Looking back, I see all of the laughter, the imagination, the beauty, the pain, the curiosity, the anger and confusion – and I sometimes think I was so much more intact when I was a child. Because, back then, I didn’t worry about being filtered. I laughed and danced because it was time to laugh and it was time to dance, not because I had been told by society to do, or not to do, one or the other.
Recently, I’ve been thinking a lot about when I was 11 years old.
My grandma, who I had only met once, had died and I was laying on my bed, curled in a crescent shape. Alone. And wondering if I should cry. At the time, I suppose it would have been the right thing to do. But all I could do was sit there, curled up, wondering whether I was supposed to do it.
That was the beginning of a pretty unhealthy relationship with tears.
You see, I was raised in a very non-emotional family. We didn’t cry, hug, say ‘I love you’ or talk about emotions in pretty much any other way. We were strong. We were invincible. Or, at least, in my naivety, that’s what I thought.
Over the next decade I didn’t cry. I didn’t cry at sad movies, funerals, when pets died, or when sad things happened in the world. I was invincible. I was strong. Or that’s what I told myself.
I still can count the number of people who have seen me cry on one hand. It’s a pretty rare occasion, and like any natural phenomena it’s usually brief and then gone, like it never happened in the first place. Crying just wasn’t ever an acceptable means of communication in my life.
Then I moved to France.
Americans make fun of the French, a lot, for how emotional they are. And, to a certain extent, those jokes aren’t always wholly unfounded. In my one year in Paris, I saw more tantrums, and crying fits than I had in my entire existence. And I’m not talking about from the kids.

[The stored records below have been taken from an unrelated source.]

First-principles data

LuNbSe4 [C2/c] by rev-vdW-DF2 => density of electronic states g(E) within roughly 0.4 eV on either side of the Fermi level 0.173 states/eV per atom
ordered Cu$_5$Sn$_{0.5}$Ge$_{0.5}$ [C2/m, no. 12], at 6 GPa by PBEsol => density of electronic states g(E) within roughly 0.4 eV on either side of the Fermi level 0.284 states/eV per atom
PtPdNi$_4$ intermetallic [F-43m, no. 216] by r2SCAN => density of electronic states g(E) within roughly 0.4 eV on either side of the Fermi level 1.346 states/eV per atom, degree of spin polarisation around E$_F$ -75.59 %, largest single-site spin moment (m$_{max}$) 0.796 μB
Ba$_2$Pd$_2$Si$_3$Ge$_3$ [C2, no. 5] by HISS => density of electronic states g(E) within roughly 0.4 eV on either side of the Fermi level 0.284 states/eV per atom, mixing energy relative to BaPdSi$_3$ and BaPdGe$_3$ in the I4mm structure 8.392 meV/atom
W2RuCuAl8 [P312] by LDA => density of electronic states g(E) within roughly 0.4 eV on either side of the Fermi level 0.604 states/eV per atom
CoRhIn$_2$O$_8$ (cobalt rhodium indium oxide) [P-1, no. 2] by r2SCAN => density of electronic states g(E) within roughly 0.4 eV on either side of the Fermi level 0.390 states/eV per atom, degree of spin polarisation around E$_F$ -55.77 %, highest zone-center phonon frequency of the computed cell 696.9 cm^-1, largest single-site spin moment (m$_{max}$) 1.033 μB, mixing energy relative to RhInO$_4$ and CoInO$_4$ in the P21/c structure -4.321 meV/atom
TaPt intermetallic [P4/mmm, no. 123] by TM => density of electronic states g(E) within roughly 0.4 eV on either side of the Fermi level 0.572 states/eV per atom
Co$_3$CuAl$_2$ intermetallic [P4mm, no. 99] by PBEsol => density of electronic states g(E) within roughly 0.4 eV on either side of the Fermi level 0.828 states/eV per atom, degree of spin polarisation around E$_F$ -33.98 %, largest single-site spin moment (m$_{max}$) 1.399 μB
Lu$_3$S$_4$ (lutetium sulfide) [C2/m, no. 12] by HSE12s => density of electronic states g(E) within roughly 0.4 eV on either side of the Fermi level 0.204 states/eV per atom
AISe (AgInSe$_2$) [C2/m, no. 12] by optB88-vdW => density of electronic states g(E) within roughly 0.4 eV on either side of the Fermi level 0.366 states/eV per atom
GaAl$_7$N$_4$As$_4$ [R3m, no. 160] by HSE06 => density of electronic states g(E) within roughly 0.4 eV on either side of the Fermi level 0.056 states/eV per atom
Nb4ZrS9Te [P3m1] by HSE03 => density of electronic states g(E) within roughly 0.4 eV on either side of the Fermi level 0.455 states/eV per atom
Au$_3$Ag intermetallic [Fmmm, no. 69] by WC => density of electronic states g(E) within roughly 0.4 eV on either side of the Fermi level 0.290 states/eV per atom
Sn2Ge3Se6 [C2] by r2SCAN => density of electronic states g(E) within roughly 0.4 eV on either side of the Fermi level 0.301 states/eV per atom, highest zone-center phonon frequency of the computed cell 195.3 cm^-1, mixing energy relative to Sn$_5$Se$_6$ and Ge$_5$Se$_6$ in the C2/m structure -4.651 meV/atom
SrCaRu$_2$P$_2$ (strontium calcium ruthenium phosphide) [Imma, no. 74] by r2SCAN+SOC => density of electronic states g(E) within roughly 0.4 eV on either side of the Fermi level 0.509 states/eV per atom
Pt$_2$SOTe$_2$ [Cm, no. 8] by LDA => density of electronic states g(E) within roughly 0.4 eV on either side of the Fermi level 0.297 states/eV per atom
TaIr$_3$Al$_2$ intermetallic [P4/mmm, no. 123] by SOGGA => density of electronic states g(E) within roughly 0.4 eV on either side of the Fermi level 0.293 states/eV per atom
Au$_2$CuSbSe$_4$ [I-42m, no. 121] by PBEsol => density of electronic states g(E) within roughly 0.4 eV on either side of the Fermi level 0.489 states/eV per atom, G$_{VRH}$ 11.79 GPa, Young's modulus (Voigt–Reuss–Hill average) 33.44 GPa, elastic constant C$_{11}$ 77.72 GPa, elastic constant C$_{12}$ 61.72 GPa, elastic constant C$_{13}$ 63.60 GPa
Cu$_2$Ag$_2$In intermetallic [Cm, no. 8] by SG4 => density of electronic states g(E) within roughly 0.4 eV on either side of the Fermi level 0.278 states/eV per atom, mixing energy relative to Ag$_4$In and Cu$_4$In in the I4/m structure 52.67 meV/atom
Al5InAs6 [P-31m] by LDA => density of electronic states g(E) within roughly 0.4 eV on either side of the Fermi level 0.318 states/eV per atom
γ′-TaCo$_3$ by v2-sregTM => density of electronic states g(E) within roughly 0.4 eV on either side of the Fermi level 0.854 states/eV per atom
FeIr$_3$ intermetallic [P2/m, no. 10] by r2SCAN => density of electronic states g(E) within roughly 0.4 eV on either side of the Fermi level 0.814 states/eV per atom, largest single-site spin moment (m$_{max}$) 3.277 μB
WAlSe$_3$S [Amm2, no. 38] by SOGGA (remark: doubtful: the cells may differ in a second way, such as a distortion that only some of them made, so their differences needn't come from the stated change) => density of electronic states g(E) within roughly 0.4 eV on either side of the Fermi level 0.417 states/eV per atom
BaInZnGa$_2$ intermetallic [F222, no. 22] by HISS => density of electronic states g(E) within roughly 0.4 eV on either side of the Fermi level 0.250 states/eV per atom, highest zone-center phonon frequency of the computed cell 208.7 cm^-1
Ti2SeO [P-62m] by WC => density of electronic states g(E) within roughly 0.4 eV on either side of the Fermi level 0.321 states/eV per atom
Hf$_2$Pd$_3$Ag intermetallic [P4mm, no. 99] by r2SCAN => density of electronic states g(E) within roughly 0.4 eV on either side of the Fermi level 0.379 states/eV per atom
PtGe3Se4Te4 [Cm] by rVV10 => density of electronic states g(E) within roughly 0.4 eV on either side of the Fermi level 0.547 states/eV per atom, G$_{VRH}$ 10.54 GPa, Young's modulus (Voigt–Reuss–Hill average) 28.49 GPa, highest zone-center phonon frequency of the computed cell 186.6 cm^-1, Poisson's ratio (Hill) 0.351, longitudinal wave speed c$_L$ in a polycrystal 2.638 km s⁻¹
TaAu intermetallic [P4/nmm, no. 129], 4 + 4 superlattice by SCAN => density of electronic states g(E) within roughly 0.4 eV on either side of the Fermi level 0.556 states/eV per atom
YLu$_5$Ru$_4$In$_2$ intermetallic [I4/mmm, no. 139] by r2SCAN => density of electronic states g(E) within roughly 0.4 eV on either side of the Fermi level 0.446 states/eV per atom, highest zone-center phonon frequency of the computed cell 196.8 cm^-1, mixing energy relative to Y$_3$Ru$_2$In and Lu$_3$Ru$_2$In in the P4/mmm structure 8.426 meV/atom
Ru$_2$CuAl$_3$ intermetallic [P4/mmm, no. 123] by r2SCAN => density of electronic states g(E) within roughly 0.4 eV on either side of the Fermi level 0.362 states/eV per atom, highest zone-center phonon frequency of the computed cell 401.9 cm^-1
Ti$_8$NbVCo$_2$ intermetallic [I4/mmm, no. 139], +1% biaxial strain in the (001) plane by HSEsol+SOC => density of electronic states g(E) within roughly 0.4 eV on either side of the Fermi level 1.123 states/eV per atom
Sr3YAl8 [P3m1], on the lattice of Ca3YAl8 by HSE06 => density of electronic states g(E) within roughly 0.4 eV on either side of the Fermi level 0.441 states/eV per atom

Maybe it was the culture that was surrounding me, or maybe it was the trauma of being alone in a country 5,000 miles away from your next closest friend. But, when I lived in France I cried – quite a lot. In fact, I wouldn’t even say ‘cry’ is a solid enough word. I wept. A lot.
And while it still wasn’t in front of people, and there still weren’t tantrums involved, I think I have to thank France for giving me back my tears.

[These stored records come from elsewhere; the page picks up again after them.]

{"compound": "monoclinic Zn2SeTe", "space_group": "No. 8", "method": "optB88-vdW", "remark": "doubtful: it includes the strain energy of another functional's geometry", "energy difference ΔE with respect to the P3m1 ordered configuration [meV/atom]": -5.047}
{"compound": "trigonal HfZrTiN3", "space_group": "No. 164", "system": "P-3m1-type order, 33% pairs of dissimilar atoms", "method": "r2SCAN", "remark": "doubtful: it includes the strain energy of another functional's geometry", "energy difference ΔE with respect to the P3m1 ordered configuration [meV/atom]": 0.007}
{"compound": "rhombohedral ScInN2", "space_group": "No. 166", "method": "HSE06", "remark": "doubtful: it includes the strain energy of another functional's geometry", "energy difference ΔE with respect to the P3m1 ordered configuration [meV/atom]": 8.304}
{"compound": "triclinic AlBP2", "space_group": "No. 1", "system": "Cm ordered phase", "method": "PBE", "remark": "doubtful: it includes the strain energy of another functional's geometry", "energy difference ΔE with respect to the P3m1 ordered configuration [meV/atom]": -44.62}
{"compound": "trigonal TiTaNbC3", "space_group": "No. 164", "system": "P-3m1-type order, 33% pairs of dissimilar atoms", "method": "PBE", "remark": "doubtful: it includes the strain energy of another functional's geometry", "energy difference ΔE with respect to the P3m1 ordered configuration [meV/atom]": 0.048}
{"compound": "Ti2SSe3", "space_group": "P-3m1", "system": "P-3m1 order with 25% unlike pairs", "method": "r2SCAN+rVV10", "remark": "doubtful: it includes the strain energy of another functional's geometry", "energy difference ΔE with respect to the P3m1 ordered configuration [meV/atom]": -0.329}
{"compound": "monoclinic Ga5Al3N8", "space_group": "No. 8", "system": "Cm-type order, 58% pairs of dissimilar atoms", "method": "PET-MAD-S 1.6 (machine-learned potential)", "energy difference ΔE with respect to the P3m1 ordered configuration [meV/atom]": -1.678}
{"compound": "HfZrVN3", "space_group": "P-3m1", "system": "P-3m1 order with 33% unlike pairs", "method": "LDA", "remark": "doubtful", "energy difference ΔE with respect to the P3m1 ordered configuration [meV/atom]": 0.135}
{"compound": "trigonal ZrNbN2", "space_group": "No. 164", "method": "PBE", "remark": "doubtful: it includes the strain energy of another functional's geometry", "energy difference ΔE with respect to the P3m1 ordered configuration [meV/atom]": 8.327}
{"compound": "orthorhombic ScAlN2", "space_group": "No. 26", "system": "Pm-type order, 67% pairs of dissimilar atoms", "method": "SevenNet-l3i5 (machine-learned potential)", "energy difference ΔE with respect to the P3m1 ordered configuration [meV/atom]": -49.03}
{"compound": "trigonal W2SSe3", "space_group": "No. 164", "system": "P-3m1-type order, 20% pairs of dissimilar atoms", "method": "GFN1-xTB (tight binding)", "energy difference ΔE with respect to the P3m1 ordered configuration [meV/atom]": 1.617}
{"compound": "triclinic InGaSb2", "space_group": "No. 1", "system": "Cm-type order, 58% pairs of dissimilar atoms", "method": "PBEsol", "energy difference ΔE with respect to the P3m1 ordered configuration [meV/atom]": -5.155}
{"compound": "hexagonal Mo2SSe3", "space_group": "No. 187", "method": "PET-OMat-S+D3(BJ) (machine-learned potential)", "energy difference ΔE with respect to the P3m1 ordered configuration [meV/atom]": 2.319}
{"compound": "trigonal HfTiNbN3", "space_group": "No. 164", "system": "P-3m1-type order, 33% pairs of dissimilar atoms", "method": "MS2", "remark": "doubtful: it includes the strain energy of another functional's geometry", "energy difference ΔE with respect to the P3m1 ordered configuration [meV/atom]": -0.447}
{"compound": "trigonal Zr2SSe3", "space_group": "No. 164", "system": "P-3m1-type order, 12% pairs of dissimilar atoms", "method": "optB88-vdW", "remark": "doubtful: it includes the strain energy of another functional's geometry", "energy difference ΔE with respect to the P3m1 ordered configuration [meV/atom]": 0.167}
{"compound": "orthorhombic InGaP2", "space_group": "No. 31", "system": "Pm-type order, 50% pairs of dissimilar atoms", "method": "LDA", "remark": "doubtful: it includes the strain energy of another functional's geometry", "energy difference ΔE with respect to the P3m1 ordered configuration [meV/atom]": -11.64}
{"compound": "trigonal TiW3Al2C2", "space_group": "No. 164", "system": "P-3m1-type order, 0% pairs of dissimilar atoms", "method": "AM05", "remark": "doubtful: it includes the strain energy of another functional's geometry", "energy difference ΔE with respect to the P3m1 ordered configuration [meV/atom]": 51.91}
{"compound": "orthorhombic GaInN2", "space_group": "No. 26", "system": "Pm-type order, 67% pairs of dissimilar atoms", "method": "revPBE", "remark": "doubtful: it includes the strain energy of another functional's geometry", "energy difference ΔE with respect to the P3m1 ordered configuration [meV/atom]": -30.19}
{"compound": "In2AsSb", "space_group": "Pmc21", "method": "PET-OMat-S (machine-learned potential)", "energy difference ΔE with respect to the P3m1 ordered configuration [meV/atom]": -10.68}
{"compound": "WSSe", "space_group": "P-6m2", "system": "P-6m2 order with 35% unlike pairs", "method": "PBE", "remark": "doubtful: it includes the strain energy of another functional's geometry", "energy difference ΔE with respect to the P3m1 ordered configuration [meV/atom]": 0.580}
{"compound": "trigonal Ga4Te3Se", "space_group": "No. 164", "system": "P-3m1-type order, 0% pairs of dissimilar atoms", "method": "PBE+D4", "remark": "doubtful: it includes the strain energy of another functional's geometry", "energy difference ΔE with respect to the P3m1 ordered configuration [meV/atom]": 0.572}
{"compound": "trigonal Ta3WC2", "space_group": "No. 164", "system": "P-3m1-type order, 12% pairs of dissimilar atoms", "method": "PBE", "remark": "doubtful: it includes the strain energy of another functional's geometry", "energy difference ΔE with respect to the P3m1 ordered configuration [meV/atom]": 11.00}
{"compound": "rhombohedral NaAgCl2", "space_group": "No. 166", "method": "PBE", "energy difference ΔE with respect to the P3m1 ordered configuration [meV/atom]": 1.569}
{"compound": "monoclinic InAlN2", "space_group": "No. 8", "system": "Cm-type order, 54% pairs of dissimilar atoms", "method": "PBE", "remark": "doubtful: it includes the strain energy of another functional's geometry", "energy difference ΔE with respect to the P3m1 ordered configuration [meV/atom]": -33.91}
{"compound": "hexagonal W2S3Se", "space_group": "No. 187", "system": "P-6m2-type order, 15% pairs of dissimilar atoms", "method": "GFN1-xTB (tight binding)", "energy difference ΔE with respect to the P3m1 ordered configuration [meV/atom]": -6.551}
{"compound": "trigonal CsRbSnF6", "space_group": "No. 164", "system": "P-3m1-type order, 0% pairs of dissimilar atoms", "method": "LDA", "energy difference ΔE with respect to the P3m1 ordered configuration [meV/atom]": -3.835}
{"compound": "trigonal Sn3S2Se4", "space_group": "No. 164", "system": "P-3m1-type order, 33% pairs of dissimilar atoms", "method": "TPSS", "remark": "doubtful: it includes the strain energy of another functional's geometry", "energy difference ΔE with respect to the P3m1 ordered configuration [meV/atom]": 0.342}
{"compound": "trigonal Sn2SSe3", "space_group": "No. 164", "system": "P-3m1-type order, 12% pairs of dissimilar atoms", "method": "PBEsol+D3(BJ)", "remark": "doubtful: it relaxed to a cell whose proportions differ from the given one's by over 8%", "energy difference ΔE with respect to the P3m1 ordered configuration [meV/atom]": -0.274}
{"compound": "trigonal Mo2S3Se", "space_group": "No. 164", "method": "PBE0", "remark": "doubtful: it includes the strain energy of another functional's geometry", "energy difference ΔE with respect to the P3m1 ordered configuration [meV/atom]": 0.577}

You see, something I’ve realized, since being back in the US, is how much more emotional I am. When shit is sad, I cry (sorry, for the swearword, mom). When I’m upset, I cry. When I see something heartbreaking in the news, I care…and sometimes I cry.

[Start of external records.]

Simulation summary

## WTaSi₄ in C2/m
r²SCAN results
resistivity times mean free path along worst axis: 28.6 ×10⁻¹⁶ Ω m²

## Sc2NiAuC in P4/mmm
r²SCAN results
interband ε2 (3 eV): 8.7
interband ε2 (5 eV): 7.7

## ordered Sr₂.₅Ca₀.₅Zn₂ in P4/mmm
r²SCAN results
formation energy: -0.13 eV/atom

## Sr5Ag2Ga2 in Cmce
r²SCAN results
field gradient Vzz (Ag): 2.08 ×10²¹ V/m²
field gradient's asymmetry (Ag): 0.94
field gradient Vzz (Ga): -5.89 ×10²¹ V/m²
field gradient's asymmetry (Ga): 0.53
quadrupole coupling size (Ga): 24.4 MHz
highest NQR line (Ga): 12.7 MHz

## BiGaSr₂As in P2₁/m
r2SCAN+rVV10 results
states at the Fermi level per eV per atom of its element (Sr 4d): 0.34
states at the Fermi level per eV per atom of its element (Ga 4s): 0.11
states at the Fermi level per eV per atom of its element (Ga 4p): 0.48
states at the Fermi level per eV per atom of its element (Bi 6s): 0.034
states at the Fermi level per eV per atom of its element (Bi 6p): 0.33
states at the Fermi level per eV per atom of its element (As 4s): 0.005

## WTlNaF₆ in P-31c
r2SCAN+U results
nearest neighbours (W–F): 1.98 Å
nearest neighbours (Na–F): 2.31 Å
nearest neighbours (Tl–F): 2.79 Å

## Ga₂RuCoLa in I-4m2
r²SCAN results
nearest neighbours (Co–Ga): 2.42 Å
nearest neighbours (Ru–Ga): 2.42 Å
nearest neighbours (La–Co): 3.25 Å

## InCuSiTe₄ in I-4
r2SCAN+rVV10 results
elastic constant (C11): 53.8 GPa
elastic constant (C12): 18.3 GPa
elastic constant (C13): 29.9 GPa
elastic constant (C33): 46.4 GPa
elastic constant (C44): 28.1 GPa
elastic constant (C66): 19.2 GPa

## Nb₂AgSe₄ in P3m1
r2SCAN+rVV10 results
states at the Fermi level per eV per atom of its element (Ag 4d): 0.024
states at the Fermi level per eV per atom of its element (Nb 4d): 1.32
states at the Fermi level per eV per atom of its element (Se 4p): 0.17

## Pt₂ZrSc in Cmcm
r²SCAN results
plasma frequency: 3.96 eV
rms Fermi velocity: 4.50 ×10⁵ m/s
resistivity times mean free path: 15.3 ×10⁻¹⁶ Ω m²
lowest plasma frequency: 2.42 eV
highest plasma frequency: 5.66 eV
resistivity times mean free path along best axis: 7.68 ×10⁻¹⁶ Ω m²

## CuSc₃Si₃ in C2/m
r²SCAN results
nearest neighbours (Cu–Si): 2.34 Å
nearest neighbours (Si–Si): 2.42 Å
nearest neighbours (Sc–Si): 2.73 Å

## In₂Cu₄Ti₃ in P-3m1
r²SCAN results
interband ε2 (3 eV): 14
interband ε2 (5 eV): 11

## ordered LaPd₂In₀.₅Al₀.₅ in P-3m1
r²SCAN results
computed band gap: 0.00 eV

## Au₈PdMg₂ in C2/m
r²SCAN results
interband ε2 (3 eV): 8.7
interband ε2 (5 eV): 4.7

## LaPbCsO₃ in P2₁/m
HSE06 results
computed least direct gap: 3.82 eV
computed band gap with spin-orbit coupling: 3.65 eV
computed least direct gap with spin-orbit coupling: 3.71 eV

## Sn₂Zn₂Ca in C2/m
r²SCAN results
mean interband ε2 from 800 to 2500 nm: 28

## Ga₃FeLa in Pm-3m
r²SCAN results
nearest neighbours (Fe–Ga): 2.31 Å
nearest neighbours (La–Ga): 3.26 Å

## In₅Pt₂Ba in Immm
r²SCAN results
elastic constant (C11): 106 GPa
elastic constant (C12): 55.3 GPa
elastic constant (C13): 33.2 GPa
elastic constant (C22): 129 GPa
elastic constant (C23): 55.7 GPa
elastic constant (C33): 101 GPa

## BeRbCl₃ in C2/m
r2SCAN+rVV10 results
formation energy: -2.02 eV/atom

## GdNa₃Cl₆ in R3
r2SCAN+rVV10 results
energy above hull: 15 meV/atom
cohesive energy: 3.91 eV/atom
density: 2.84 g/cm³

## Ca₃Sb₂ in Pnma
r2SCAN+rVV10 results
bulk over shear modulus: 1.58
longitudinal sound speed: 4.37 km/s
transverse sound speed: 2.56 km/s
mean sound speed: 2.84 km/s
Debye temperature: 267 K
minimum lattice thermal conductivity: 0.53 W/(m K)

## SnMn₃Li₄O₈ in C2/m
r2SCAN+U results
formation energy: -2.09 eV/atom

## Cu₂RhMg in F-43m
r²SCAN results
formation energy: -0.14 eV/atom

## Nb2V3Ga in R-3m
r²SCAN results
field gradient Vzz (Nb): -2.17 ×10²¹ V/m²
field gradient's asymmetry (Nb): 0.00
quadrupole coupling size (Nb): 16.8 MHz
highest NQR line (Nb): 2.80 MHz
field gradient Vzz (V): 3.16 ×10²¹ V/m²
field gradient's asymmetry (V): 0.12

## IrMg₂Sc₃ in Cmmm
r²SCAN results
permittivity at 633 nm (ε1): -4.3
permittivity at 633 nm (ε2): 20

## PmLiTe₂ in R-3m
r2SCAN+rVV10 results
hole mass (in the ab plane): 1.4 m_e
hole mass (along c): 0.23 m_e

## Lu₂BaTe₄ in Pnma
HSE06 results
computed least direct gap: 1.33 eV
computed band gap with spin-orbit coupling: 1.07 eV
computed least direct gap with spin-orbit coupling: 1.07 eV

## Ga₅InCu in P4/mmm
r²SCAN results
electrons per atom (filled shells, Ga 4s): 1.3
band centre from the Fermi level (filled shells, Ga 4s): -5.57 eV
electrons per atom (filled shells, Ga 4p): 1.9
band centre from the Fermi level (filled shells, Ga 4p): -3.92 eV

## TmGdCl₆ in C2
r2SCAN+rVV10 results
nearest neighbours (Tm–Cl): 2.59 Å
nearest neighbours (Gd–Cl): 2.67 Å

## NaPb2Cl5 in Cmcm
r2SCAN+rVV10 results
mean Bader charge (Na): 0.89 e
mean Bader charge (Pb): 1.34 e
mean Bader charge (Cl): -0.71 e

## Bi₂Pd₁₅Sr₂ in R-3m
r²SCAN results
volume: 18.3 Å³/atom

## AcPr₂Tl₃S₆ in C2/m
r2SCAN+rVV10 shifted to the HSE06 gap results
remark: 4f levels left out
computed onset above band gap: 0.75 eV
onset of direct absorption at 10 per μm: 3.89 eV
direct absorption at 589 nm: 0.00 per μm
efficiency of an ideal solar cell 0.5 μm thick by direct absorption: 2.6 %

And while I may not be single-handedly supporting the Kleenex industry (yet), that’s a really big deal for me. But what’s more substantial, in my opinion, is the realization that for so long, I believed a lie.
Crying and caring hasn’t made me weaker.
It has made me so much stronger. I’m able to invest so much more in the people and relationships around me. It has pushed me forward, and allowed me to focus on creating a solution, rather than trying to control the problem.
I hear a lot about people who don’t cry: they’re tough, they’re cool, they’re manly, they’re invincible. But the truth is that we are broken. And don’t get me wrong, that’s not necessarily a bad thing – brokenness builds beauty all the time.
But, speaking from the other side, I’ve learned so much more about my own ability to rise higher, dig deeper and pursue and dream more. There’s something empowering about the ability to cry. In a way, I like to think of it like a phoenix burning. It can hurt to feel pain, and to allow your body to process it. But, in the end, it creates something even more beautiful; something renewed.